Once a FADA node is set up it can be used to store service proxies. Service providers will offer a service proxy for their service/s. This proxy must be written in Java, but the service provider can use whatever implementation for its service (either Java RMI, HTTP, JNI and some other language, JXTA, etc), always keeping in mind that those proxies will be downloaded by clients and will execute from the clients' Java Virtual Machines (JVM from now on). This means that clients might be computationally poor machines, and the service proxy is expected to work even under those conditions. Also, the network connection of the client might be of low performance. This must also be taken into account. The service proxies should be simple and small.

If the service provider uses the FADA Toolkit class FADAHelper it is very easy to register a service proxy. The lease housekeeping is done by this class, so the service provider need not to fiddle with it.

The flooding algorithm consists in the following:

  • A node starts a broadcast: it sends the broadcast message through all the known connections.

  • A node receives a broadcast message by any connection: it keeps the message identifier, then sends the message to all known connections except the one the message came from.

  • A node receives a broadcast message whose identifier is already in the list of identifiers: the message is dropped silently, because receiving an already received message means there is a cycle in the structure. By dropping the message we make sure we avoid infinite loops.

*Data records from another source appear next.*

First-principles data

crystal; space group; system; experiment; functional; remark; result
(110)-oriented CdTe surface; -; 4.5 Å thick layer; -; DFT (LDA); -; "avg. NN distance rNN 2.714 Å; z_max − z_min of the slab's atomic positions 2.798 Å; minimum interatomic distance 2.714 Å"
AuAgIn; F-43m; Sn substituting for In, 1 in 8; -; DFT-PBEsol; doubtful; DOS near EF (about ±0.4 eV) 0.365 states/eV per atom
Sc₂Se₂Te; R3̄m, No. 166; isolated sheet, 3L; -; DFT-r2SCAN; -; electron affinity χ 4.66 eV
HfSSe; P3̄m1, No. 164; -; -; PBE0; -; "calculated largest gap near EF 1.728 eV; calculated E_LUMO − E_HOMO 1.728 eV"
ordered BaZr₀.₅Ti₀.₅O₃; Fm3̄m, No. 225; -; -; DFT-PBEsol; -; unit-cell edge length a 8.142 Å
LiSrN; P42/mmc; neutral Sr interstitial, 24-atom cell; -; r2SCANh; doubtful; "net μ_spin per cell 0.250 Bohr magnetons; largest local spin magnetic moment μ_spin 0.067 Bohr magnetons"
TiAsCl; -; neutral Cl monovacancy in a sheet, periodic cell with 36 atoms; -; DFT (LDA); doubtful; "net μ_spin per cell 0.004 Bohr magnetons; largest local spin magnetic moment μ_spin 0.001 Bohr magnetons"
(110)-oriented GaAs surface; -; 6.0 Å thick layer; electron affinity = 4.07 eV (single crystal, (110) face, photoelectric threshold minus gap); RPBE; -; electron affinity χ 4.63 eV
Ga₂AlPAs₂; P3m1, No. 156; Si replacing Ga (next to 4 As), 25% Si doping; -; WC; doubtful; "net μ_spin per cell 0.151 Bohr magnetons; largest local spin magnetic moment μ_spin 0.025 Bohr magnetons"
ordered Sn₀.₅Ge₀.₅; P6₃mc, No. 186; -; -; GFN1-xTB (tight binding); -; bulk modulus B 65 GPa
Al₆PAs₅; Pm, No. 6; Zn replacing Al (site 5 of 6), 1-in-12 replacement; -; DFT-r2SCAN; -; ΔE_sub 1.51 eV
(0001)-oriented rhombohedral Sb surface; R3̄m, No. 166; 14.7 Å thick layer; -; DFT (LDA); doubtful: it includes the strain energy of another functional's geometry; surface formation energy 0.36 J/m^2
Mn₃InC; Pm3̄m, No. 221; -; -; WC; -; "DOS near EF (about ±0.4 eV) 0.925 states/eV per atom; spin polarization near EF -30.73 %; largest local spin magnetic moment μ_spin 1.377 Bohr magnetons"
Cs₂SiF₆; Fm3̄m, No. 225; Sb replacing Si, 1-in-4 replacement; -; HSE06@PBE; -; "calculated largest gap near EF 4.512 eV; calculated E_LUMO − E_HOMO 1.542 eV; net μ_spin per cell 1 Bohr magnetons; largest local spin magnetic moment μ_spin 0.269 Bohr magnetons"
Ruddlesden–Popper Sr₃V₂O₇; -; N replacing O (site 3 of 3), 7.14% N doping; -; DFT (LDA); doubtful: the average over energy may be far from the value at the Fermi level itself, and can even change the other way; DOS near EF (about ±0.4 eV) 0.269 states/eV per atom
(110)-oriented zinc-blende MgSe surface; F4̄3m, No. 216; 10.5 Å thick layer; -; rSCAN; -; ionization potential 6.43 eV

Calculated properties

Formula; Space group; System; Theory; Change of the net moment by a vacancy [μB]
monoclinic Na2TlInS4; P2/m; neutral vacancy on the In sublattice; DFT-r2SCAN; 0.00
trigonal ScIn2(BO3)3; P-3c1; neutral vacancy on the O sublattice; DFT-HSE06; 0.00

Calculated properties

Q: What does HSEsol give for the (10-10) surface of LiGaPb2O6 (space group P-31m) (18.7 Å film)?
A: The ionization potential is 7.45 eV.

Task: estimate the PET-OMat-S (machine-learned potential) result for Cr substituting for Sn in MnCo2Sn (space group Fm-3m) (1 in 8).
Answer: substitution energy 0.99 eV

Q: What does WC give for Ga replacing Zn (GaZn) in Pd2AgZn (space group P4/mmm) (dopant: Ga, 25%)?
A: The density of states within about 0.4 eV of the Fermi level is 0.267 states/eV per atom.

Task: estimate the EAM (force field) result for the Au2Ag (100) surface (space group Cmcm) (8.2 Å thick film).
Answer: surface energy 1.01 J/m²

First-principles data

With r2SCAN+rVV10, we obtain for single Cu atom on freestanding pristine monolayer 1H-MoTe2 (remark: not checked against measurements) a permeation barrier across the sheet, referenced to the lowest-energy site of 0.97 eV.
Calculations on single Re atom on freestanding pristine monolayer 1H-MoS2 with RPBE on r2SCAN+rVV10 geometries (remark: not checked against measurements; the top is a crossing of two electronic states; assumes that the spin changes freely; a lower state that displaces an atom of the sheet isn't counted) yield a permeation barrier across the sheet, referenced to the lowest-energy site of 2.71 eV.
Calculations on individual Y atom on a free-standing 1H-WS2 membrane with a single-atom W vacancy with RPBE on r2SCAN+rVV10 geometries (remark: not checked against measurements; leaving the opening costs more) yield a permeation barrier across the sheet, referenced to the lowest-energy site of 3.38 eV.
Calculations on one Mo atom on free-standing monolayer 1H-MoSe2 with one Mo vacancy with r2SCAN+rVV10 (remark: not checked against measurements; leaving the opening costs more) yield a permeation barrier across the sheet, referenced to the lowest-energy site of 7.68 eV.
Calculations on Cu single atom + V_S(top) in free-standing GaS monolayer with HSE06+rVV10 on r2SCAN+rVV10 geometries (remark: not checked against measurements; leaving the opening costs more) yield a permeation barrier across the sheet, referenced to the lowest-energy site of 1.74 eV.
Calculations on single W atom on freestanding pristine monolayer 1H-MoSe2 with HSE06+rVV10 on r2SCAN+rVV10 geometries (remark: not checked against measurements; the top is a crossing of two electronic states; assumes that the spin changes freely; a lower state that displaces an atom of the sheet isn't counted) yield a permeation barrier across the sheet, referenced to the lowest-energy site of 1.69 eV.
With r2SCAN+rVV10, we obtain for one aluminum atom on free-standing graphene with a double vacancy whose 4 edge atoms are replaced by oxygen (remark: not checked against measurements) a permeation barrier across the sheet, referenced to the lowest-energy site of 1.61 eV.
With HSE06+rVV10 on r2SCAN+rVV10 geometries, we obtain for one W atom on free-standing monolayer 1H-WSe2 with a vacancy of one W and three of its Se neighbours (cut from the upper face) (remark: not checked against measurements; leaving the opening costs more) a permeation barrier across the sheet, referenced to the lowest-energy site of 1.45 eV.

Service searches will be triggered by a client in a known node. This node will do local lookup, and will also extend the search to all known neighbors, using the flooding algorithm. To allow fast response, the lookup results from every node are NOT sent back in the same way that lookup requests came by (called routing). Instead they are directly reported to the interested node. Also, the local node lookup and the lookup extension is done in parallel by the use of threads.

To avoid overloading the FADA node that started the lookup with responses, there are some ways to limit the number of responses sent to a node. The first one is the distance limit. A lookup request will only be sent to nodes that are as much a predefined number of hops away from the origin of the lookup request. This limits the radius of the area where the lookup request is sent.

The second one is time. Once a maximum number of milliseconds have passed since the starting of the results recovery the results structure will be returned and destroyed. Any additional response from a remote node will be discarded. This doesn't avoid incoming connections, but avoids memory flooding in the origin node. A virtual global time is used by every FADA node. FADA nodes use ntp servers to synchronize their virtual clocks.

The third one is space. Once a maximum number of responses have been received the results structrure will be returned and destroyed. Any additional response from a remote node will be discarded. This doesn't stop the broadcast mechanism nor avoids incoming connections, but avoids memory flooding in the origin node.